I’m not saying it’s wrong to want to improve yourself. It’s just that if you do any of these things in order to erase intrinsic feelings of unworthiness, it won’t work.

In fact trying to correct our supposed physical flaws reinforces the deeply conditioned message that our worthiness is and always will be determined by the way we look.

Nobody ever looks back at the end of their life and says: ‘I wish I’d lost a few more kilos’. Yet we live our lives as if our appearance is the only thing that matters.


Slaying The Body Shame Dragon

How to overcome negative body image

Imagine your body shame as a fierce dragon that breathes scorching fire.

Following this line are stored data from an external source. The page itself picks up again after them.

Properties predicted by machine learning for real and hypothetical materials.

La4NbSn2Te3Pd2 in No. 6; ML-r2SCAN; bulk modulus B_0: 67 GPa
amorphous ZnO-Y2O3-TiO2 (molar ratio 56.1:17:26.9); ML-r2SCAN+rVV10 (remark: a learned potential made the glass); gravimetric density: 5.11 g/cm^3
Ti3Ag3Ga8 in No. 71, paired Ag-on-Ga and Ga-on-Ag antisites, charge: 0; ML-r2SCAN; energy cost of swapping two nearby atoms: 0.13 eV
Rb4Hg3ZnIn2Al2Te12 in No. 2; ML-r2SCAN; bulk modulus B_0: 18.6 GPa
P63/mmc AuSn(10-10) on I4/mmm Rb2CaH4(001); ML-r2SCAN+rVV10 (remark: this method failed a lab check); work of interfacial separation: 0.49 J m⁻²
titanium diselenide/hafnium disulfide monolayer contact; ML-r2SCAN+rVV10; unrelaxed interfacial cleavage energy: 0.26 J m⁻²
Nb3Pt (110) on top of titanium nitride (100); ML-r2SCAN+rVV10 (remark: this method failed a lab check); work of interfacial separation: 3.03 J m⁻²
Cu3CrPo4 in No. 215, paired Cu-on-Cr and Cr-on-Cu antisites, charge: 0; ML-r2SCAN+rVV10; energy cost of swapping two nearby atoms: 0.65 eV
La4AgTe3 in No. 13; ML-HSE06; estimated energy gap: 0.00 eV
indium antimonide (110) surface in No. 223; ML-r2SCAN+rVV10; surface energy σ: 0.33 J m⁻²
junction between AlP0.875As0.125 and germanium, strained to Si0.96875Sn0.03125 (110); ML-HSE06+SOC (remark: this method failed a lab check); conduction-band edge of Ge above that of AlAs0.125P0.875: 0.20 eV
amorphous HfZrO4 on monolayer MoSe2; ML-r2SCAN with hybrid band edges (remark: a learned potential made the glass; this method failed a lab check); conduction-edge offset (HfZrO4 relative to MoSe2): 1.64 eV
HfPdGe in No. 62; ML-r2SCAN; enthalpy of formation: -0.86 eV atom⁻¹
ZrNb2N2 in Fddd, neutral N vacancy, N-rich; ML-r2SCAN; formation energy: 3.26 eV
Mg3HgSn2Se8 in C2/m, (31-1) surface; ML-r2SCAN+rVV10; surface energy σ: 0.47 J m⁻²
Cs2RbVO4 in P21/m; ML-HSE06; estimated energy gap: 5.44 eV
Ni3Ge (001) surface in No. 59; ML-r2SCAN; work function Φ: 4.84 eV
Ce2Al3Se2O7F9 in No. 14, temp. 300 K; ML-r2SCAN; isotopically pure lattice thermal conductivity: 2.41 W/m-K
ScTaCo2Sb2 in No. 216, paired Sc-on-Co and Co-on-Sc antisites, charge: 0; ML-r2SCAN; energy cost of swapping two nearby atoms: 4.61 eV
Mg4Be9Nb6Ag6 in No. 187; ML-r2SCAN+rVV10, from the Fermi surface; average Drude plasma frequency: 2.95 eV
In0.75Ga0.25P/Al0.875Ga0.125As0.6875Sb0.3125 on GaAs(001); ML-HSE06+SOC (remark: this method failed a lab check); valence-band edge of In0.75Ga0.25P above that of Al0.875Ga0.125As0.6875Sb0.3125: -0.50 eV
Y(0001) on C(001) (diamond structure); ML-r2SCAN+rVV10 with HSE06 band edges; φ_Bn: 4.23 eV
amorphous Se44S30Sb26; ML-r2SCAN+D3 (remark: a learned potential made the glass); formation energy per atom: -0.07 eV atom⁻¹
amorphous La2O3-doped In2O3 (13 mol% La2O3); ML-r2SCAN (remark: a learned potential made the glass); ε(0): 17.2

This dragon has been bullying you for a long time. In fact It’s been around for so long that you may not even know it’s there anymore – but it’s always there, lurking in the background.

When you try to push the dragon away via pain minimisation, this may bring relief for a short time, but ultimately it only gives the dragon more power.

The only way to deal with the body shame dragon is head on. We have to open our eyes and say:

‘I see you’

When we recognize harmful messages about women’s bodies that we’ve become desensitised to, we open the door to a new perspective.

As conscious beings, we have the power to sift and sort between messages that nurture us and ones we can do without.

Ignoring the harmful messages from the media and our society helps us slowly carve the key that will free us from our prisons so we can decide for ourselves what it is to be healthy, worthy and lovable and live our lives on our own terms.